Bytepawn Marton Trencseni on Software, Systems and other Ideas.

The Hollywood Model in Software Engineering

2008/07/14

One of the downsides of working at a large corporation is low work efficiency and inter-project idle-times. From my own experience, I estimate that the corporate programmer could be 2x - 3x more productive, in other words, he is performing at 33% - 50% capacity. The interesting question is, is there another way? I've always known how Hollywood movies are produced, but I've never made the connection to software project management pointed out by Sue Bushell in her piece entitled Replicating the Hollywood Model.

McElroy believes the IT industry has much to learn from Hollywood's eventual transformation into an industry in which largely outsourced production companies primarily make films on a project-by-project basis.

What follows is my interpretation of the model.

In the Hollywood Model there is no continuous employment, instead, participants are handpicked and assembled on a project-by-project basis. This has some obvious benefits and drawbacks:

Bootstraping overhead. The producer has to re-assemble a team for each project. Depending on the size of the product, this might take several weeks or months. The model seems to be ill-suited when a quick response (e.g. to competition) is required.

Competition (participants). The producer can hire the best for each project. Participants who have proven themselves previously are re-hired. Poor performers are not.

Competition (projects). Participants may choose between different projects. High-performers will choose more interesting tasks.

Wages. Proven high-performers can demand higher wages. When compared to the Corporate Model, different wages introduce less friction.

Dynamics. There is constant change and rearrangement of projects and groups. Thus, high-performing combinations are more likely to form.

No job safety. Participants are likely to be left without projects for differing amounts of time. For people with families, this might be unacceptable.

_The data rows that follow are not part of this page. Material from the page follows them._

Relaxed structures: amorphous SiO2/HfO2 with an oxide layer of 75% W and 25% Zr

Each slab has the added oxide between SiO2 below and HfO2 above. Learned potentials melted, quenched and relaxed it. DFT then relaxed only its middle, for up to 12 steps.

A slab (Hf24O118Si24W6Zr2), relaxed in r2SCAN:
174
Lattice="10.5 0 0 0 10.5 0 0 0 30" pbc="T T F"
O 1.223 1.496 5.146
O 0.797 4.043 5.139
O 8.543 4.627 5.115
O 10.306 6.548 5.137
O 3.434 2.932 5.43
O 5.775 4.204 5.376
O 0.224 9.252 5.475
Si 10.056 5 5.619
Si 1.808 2.898 5.755
Si 1.114 0.074 5.927
Si 7.151 4.893 5.939
O 6.842 6.506 5.971
O 2.092 7.518 5.967
Si 0.482 7.724 6.019
O 2.669 10.062 5.981
Si 4.738 3.371 6.333
O 4.549 8.046 6.277
Si 3.081 8.616 6.615
Si 5.918 7.465 6.908
O 5.706 2.26 7.103
O 0.391 0.531 7.296
O 10.038 4.964 7.251
O 1.788 3.089 7.393
O 7.397 4.171 7.386
O 6.677 8.809 7.39
O 8.363 1.619 7.481
O 4.088 4.281 7.529
O 0.072 7.45 7.595
Si 7.131 2.637 7.87
Si 9.507 0.617 8.103
O 5.611 6.534 8.2
O 2.691 8.867 8.18
O 8.942 9.605 8.208
Si 2.647 4.184 8.265
O 1.87 5.605 8.255
Si 0.286 5.98 8.275
Si 7.537 9.067 8.736
O 9.918 1.101 9.538
O 6.929 2.666 9.469
O 7.555 7.684 9.559
O 4.188 10.339 9.625
Si 6.353 6.587 9.686
Si 2.875 9.392 9.677
O 6.779 10.144 9.694
O 3.044 3.94 9.812
O 10.241 5.768 9.765
O 7.141 5.365 10.39
O 1.687 10.24 10.36
Si 5.457 10.381 10.614
O 9.831 3.267 10.718
O 3.073 8.146 10.679
O 5.261 6.866 10.832
Si 9.577 1.693 10.963
Si 6.838 2.269 11.031
Si 10.293 4.776 11.044
O 2.147 2.144 11.236
O 5.539 1.354 11.285
Si 2.546 3.683 11.324
O 8.099 1.359 11.453
Si 1.574 0.718 11.641
O 1.291 4.683 11.654
Si 4.336 7.894 11.659
O 5.222 9.271 11.771
Si 7.571 5.017 11.921
O 0.015 0.924 12.002
O 6.957 3.515 12.045
O 9.166 5.304 12.055
O 3.638 3.866 12.497
O 2.213 0.284 13.048
O 3.833 7.346 13.064
O 7.094 5.643 13.353
O 1.59 8.568 13.774
Si 3.784 4.064 14.109
O 5.35 4.158 14.48
O 2.973 5.42 14.501
W 2.546 7.242 14.558
O 0.13 1.299 14.687
W 1.221 10.425 14.666
O 8.847 4.039 14.761
W 7.144 4.57 14.944
O 3.154 2.938 15.071
O 1.101 6.848 15.618
O 3.556 8.066 15.747
O 0.117 9.366 15.668
O 2.562 0.327 15.777
O 7.057 2.886 15.924
O 7.008 5.841 16.162
Zr 9.546 2.509 16.395
O 5.934 8.826 16.579
O 8.656 7.672 16.924
O 0.938 2.312 16.97
Zr 2.926 2.462 16.971
O 4.692 0.903 17.095
Hf 0.259 7.939 17.143
Hf 3.899 9.524 17.184
W 6.886 7.582 17.436
O 8.52 1.104 17.456
O 9.12 4.012 17.548
Hf 6.282 2.092 17.564
O 1.841 9.333 17.553
O 4.799 3.498 17.683
O 5.231 6.722 17.892
O 2.338 4.188 18.075
O 1.809 6.827 18.078
O 7.193 8.72 18.868
O 7.275 6.173 19.005
O 10.207 6.354 18.985
O 10.272 8.99 18.967
O 2.962 1.412 19.072
O 6.899 3.586 19.138
Hf 5.32 5.048 19.087
O 3.69 9.153 19.14
O 6.784 0.941 19.232
W 1.648 5.417 19.176
Hf 8.803 4.743 19.341
Hf 8.641 10.383 19.299
O 10.491 0.953 19.418
Hf 1.596 10.066 19.411
O 0.278 4.07 19.625
O 3.464 5.845 19.715
O 4.698 3.342 20.397
W 3.47 2.059 20.738
Hf 6.946 2.202 20.735
Hf 7.021 7.498 20.728
Hf 10.308 7.545 20.699
Hf 3.664 7.709 20.666
Hf 0.148 2.407 20.764
O 8.751 3.273 20.806
O 1.692 8.572 20.758
O 8.678 8.722 20.906
O 2.1 3.248 21.029
O 5.527 5.945 21.017
O 1.409 6.031 21.03
O 8.519 0.824 21.105
O 5.362 8.529 21.063
O 1.858 0.759 21.206
O 5.011 1.001 21.213
O 8.751 6.093 21.164
O 3.461 1.947 22.796
O 6.966 1.947 22.796
O 10.454 1.95 22.801
O 3.47 7.202 22.801
O 6.965 7.2 22.805
O 10.464 7.202 22.81
O 3.464 4.673 22.987
O 6.964 4.672 22.996
O 10.461 4.676 22.999
O 3.46 9.922 22.995
O 6.964 9.919 22.997
O 10.459 9.922 23.002
Hf 1.71 0.539 23.284
Hf 5.213 0.535 23.279
Hf 8.71 0.539 23.285
Hf 1.715 5.792 23.285
Hf 5.214 5.791 23.284
Hf 8.712 5.792 23.291
Hf 3.462 3.204 24.378
Hf 6.961 3.199 24.382
Hf 10.46 3.204 24.386
Hf 3.463 8.453 24.388
Hf 6.962 8.452 24.392
Hf 10.461 8.455 24.395
O 5.213 1.908 24.748
O 1.71 1.912 24.752
O 8.708 1.909 24.759
O 5.209 4.35 24.808
O 1.715 4.352 24.807
O 8.71 4.351 24.815
O 1.72 7.16 24.76
O 5.213 7.158 24.761
O 8.711 7.159 24.767
O 1.711 9.603 24.816
O 5.212 9.601 24.811
O 8.71 9.603 24.82

A slab (Hf24O118Si24W6Zr2), relaxed in r2SCAN:
174
Lattice="10.5 0 0 0 10.5 0 0 0 30" pbc="T T F"
O 5.078 5.465 5.115
O 4.267 8.167 5.061
O 4.216 2.88 5.19
O 3.462 0.288 5.304
O 9.48 2.924 5.501
O 1.594 2.156 5.583
O 6.843 3.628 5.554
Si 5.203 6.975 5.74
O 1.657 8.867 5.7
Si 5.261 3.991 5.815
O 6.788 7.422 5.843
Si 3.259 9.254 5.811
O 10.28 0.239 5.937
Si 3.172 1.799 5.861
O 8.656 5.58 6.024
Si 0.085 1.847 6.133
Si 8.335 3.964 6.128
O 9.494 8.159 6.072
Si 0.212 9.227 6.424
Si 8.275 7.118 6.505
O 4.516 6.729 7.18
O 4.916 3.97 7.427
O 3.715 9.208 7.382
O 3.427 1.845 7.471
O 0.013 2.103 7.734
O 8.313 3.641 7.709
O 0.502 9.185 8.042
O 8.092 7.309 8.125
Si 3.869 7.798 8.18
Si 4.4 2.756 8.4
Si 9.313 2.744 8.602
O 2.362 7.375 8.608
O 5.733 1.923 8.795
Si 1.096 8.256 9.207
O 8.299 1.66 9.324
O 4.867 7.675 9.452
O 3.739 3.509 9.65
Si 8.755 7.152 9.599
O 10.363 7.3 9.618
Si 6.794 1.447 9.89
O 10.136 3.404 9.856
O 6.532 10.386 10.232
O 8.512 5.725 10.311
O 1.456 9.276 10.406
O 7.93 8.237 10.476
Si 5.008 6.918 10.893
O 0.975 1.39 10.975
Si 3.392 4.328 11.01
O 3.692 5.95 10.991
Si 0.569 2.969 11.123
O 6.407 2.35 11.166
Si 6.809 9.134 11.189
O 1.84 3.974 11.255
O 6.235 5.966 11.36
Si 1.006 10.35 11.546
O 5.423 8.32 11.709
Si 7.787 5.618 11.765
O 4.3 1.19 12.111
O 4.378 3.79 12.177
O 10.091 9.953 12.229
Si 5.293 2.46 12.315
O 7.869 4.101 12.288
O 10.283 3.185 12.535
O 8.402 1.412 12.654
O 7.271 9.521 12.675
O 2.154 10.244 12.674
O 8.503 6.581 12.865
Si 8.75 2.957 12.993
O 0.792 7.083 13.047
Si 3.338 0.617 13.295
W 8.956 10.426 13.732
O 5.949 2.45 13.798
W 9.986 6.957 14.116
O 4.605 7.308 14.117
O 2.781 1.84 14.168
Zr 5.816 9.051 14.177
O 4.291 10.191 14.202
O 6.099 5.079 14.349
O 9.209 8.617 14.367
O 8.424 3.023 14.607
O 3.004 4.961 14.668
O 9.84 5.227 14.697
O 10.056 0.723 14.752
O 7.412 10.449 14.895
W 4.576 5.765 15.005
W 6.46 3.267 15.473
Hf 2.702 3.071 15.639
O 0.383 7.247 15.867
O 4.773 3.73 15.953
O 0.836 3.206 16.064
Hf 9.56 3.898 16.132
O 5.834 8.861 16.127
O 6.564 1.821 16.505
O 7.477 4.364 16.456
O 4.705 6.227 16.734
Zr 6.864 10.282 16.969
O 3.258 2.147 17.264
Si 0.602 6.609 17.334
O 8.536 9.364 17.333
O 9.899 5.442 17.549
O 2.053 5.947 17.61
O 9.193 2.594 17.855
Hf 3.92 6.115 18.604
O 0.176 7.658 18.583
O 5.439 0.005 18.686
O 5.216 7.741 18.868
O 7.851 0.61 19.039
O 10.303 0.491 19.117
O 1.648 3.621 19.113
O 4.37 4.187 19.068
O 7.199 4.252 19.061
Hf 3.502 2.374 19.159
O 7.956 7.382 19.178
Hf 9.101 9.082 19.172
O 2.708 0.414 19.263
Hf 8.686 5.509 19.29
O 2.763 7.637 19.299
W 9.17 1.941 19.498
Hf 3.967 9.276 19.485
O 9.622 3.802 19.983
O 5.212 2.162 20.419
Hf 6.403 0.486 20.511
Hf 5.965 4.157 20.544
O 10.467 5.78 20.54
Hf 1.222 7.447 20.53
Hf 1.245 0.335 20.624
O 5.058 5.961 20.609
Hf 6.4 7.513 20.555
W 0.949 4.009 20.67
O 0.061 9.094 20.705
O 0.069 2.08 20.927
O 7.783 9.273 20.905
O 7.849 2.099 20.966
O 2.268 5.438 21.001
O 5.23 9.287 20.995
O 2.444 2.375 21.06
O 7.609 5.719 21.095
O 2.53 9.217 21.122
O 1.3 0.449 22.688
O 6.55 0.446 22.689
O 1.3 3.947 22.69
O 6.547 3.948 22.69
O 1.3 7.448 22.687
O 6.55 7.444 22.687
O 3.828 0.448 22.889
O 9.08 0.445 22.888
O 9.078 3.942 22.889
O 3.828 3.951 22.888
O 3.829 7.449 22.886
O 9.078 7.446 22.886
Hf 2.717 2.199 23.173
Hf 7.967 2.194 23.174
Hf 2.716 5.7 23.173
Hf 7.967 5.695 23.173
Hf 2.717 9.197 23.173
Hf 7.968 9.196 23.173
Hf 0.056 0.444 24.276
Hf 5.303 0.446 24.275
Hf 0.053 3.943 24.276
Hf 5.302 3.948 24.276
Hf 0.053 7.444 24.274
Hf 5.305 7.446 24.274
O 1.351 2.195 24.646
O 6.598 2.196 24.645
O 1.351 5.698 24.647
O 6.602 5.699 24.647
O 1.351 9.196 24.646
O 6.6 9.199 24.645
O 4.157 2.2 24.701
O 9.41 2.193 24.701
O 4.16 5.7 24.7
O 9.411 5.694 24.698
O 4.159 9.197 24.7
O 9.41 9.194 24.7

A slab (Hf24O118Si24W6Zr2), relaxed in r2SCAN:
174
Lattice="10.5 0 0 0 10.5 0 0 0 31" pbc="T T F"
O 6.141 0.869 5.462
O 5.346 5.989 5.641
O 4.824 8.987 5.583
O 8.602 1.873 5.749
O 6.362 3.542 5.689
O 3.577 0.885 6.083
Si 7.016 2.098 6.089
Si 4.957 0.007 6.19
O 0.947 1.643 6.223
O 10.083 3.88 6.212
O 1.465 5.712 6.317
O 9.335 6.486 6.273
Si 5.143 7.518 6.25
Si 9.977 2.309 6.558
Si 5.979 4.816 6.619
O 6.708 7.78 6.731
Si 10.425 5.354 6.769
Si 2.174 0.802 6.903
O 1.809 9.721 6.875
Si 7.979 6.825 7.149
O 3.753 7.246 7.113
O 7.331 5.355 7.338
Si 2.366 6.455 7.467
O 6.782 2.084 7.702
O 5.356 10.391 7.788
O 5.014 4.557 7.899
O 1.222 7.476 8.013
O 9.706 1.882 8.104
Si 1.21 9.049 8.222
O 10.347 5.186 8.384
O 2.41 1.189 8.499
O 8.545 7.534 8.468
O 10.334 9.829 8.498
Si 6.513 0.741 8.559
O 2.702 5.34 8.594
O 7.905 10.429 8.578
Si 9.359 0.531 8.939
Si 4.13 4.897 9.215
O 2.255 9.346 9.43
Si 2.448 0.377 9.895
O 6.108 1.316 10.008
Si 10.286 4.965 9.967
O 4.612 6.241 10.025
Si 8.852 7.311 10.054
O 3.984 3.732 10.34
O 8.921 5.723 10.392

Alternative management. In her article, Sue Bushell quotes others:

"I don't have to ramp up, I don't have to ramp down, I don't need a huge management layer to oversee the resources. And I don't have the cashflow crunches that you go through when you have a big staff, the work is over, and you must come up with something for everybody to do ... or let them go," says Seropian.
Her claim is that the Hollywood Model requires less management. This is something that must be proven by hard numbers, it certainly is not obvious to me. You could argue that a more disconnected, ad-hoc group requires more oversight.

The bootstraping overhead alone is enough to warrant a Corporate Hollywood Model, which is used by some large corporations such as game developers (and Google?). Participants are employees assigned to a project within the "corporate matrix". This in effect voids most of the benefits (such as wages based on merit) for employees.

In other corporate sectors this model is counter-productive. In desktop software publishing, the corporation's revenue stream is tied to delivering and selling new versions of the software every 12-24 months. It doesn't make sense to constantly re-assemble and disband the teams.

The Hollywood Model is probably well-suited for Internet startups, which are characterized by an initial surge of creativity / development followed by periods of maintenance. Only if the site is successful will there be a second surge, making continuous employment impractical.

Smaller web development outfits naturally use the model and refer to it as contract-based work. In this case, projects are small so the bootstrapping overhead is negligible. In my experience, these types of projects usually do not involve cutting-edge development, so top talent avoids it.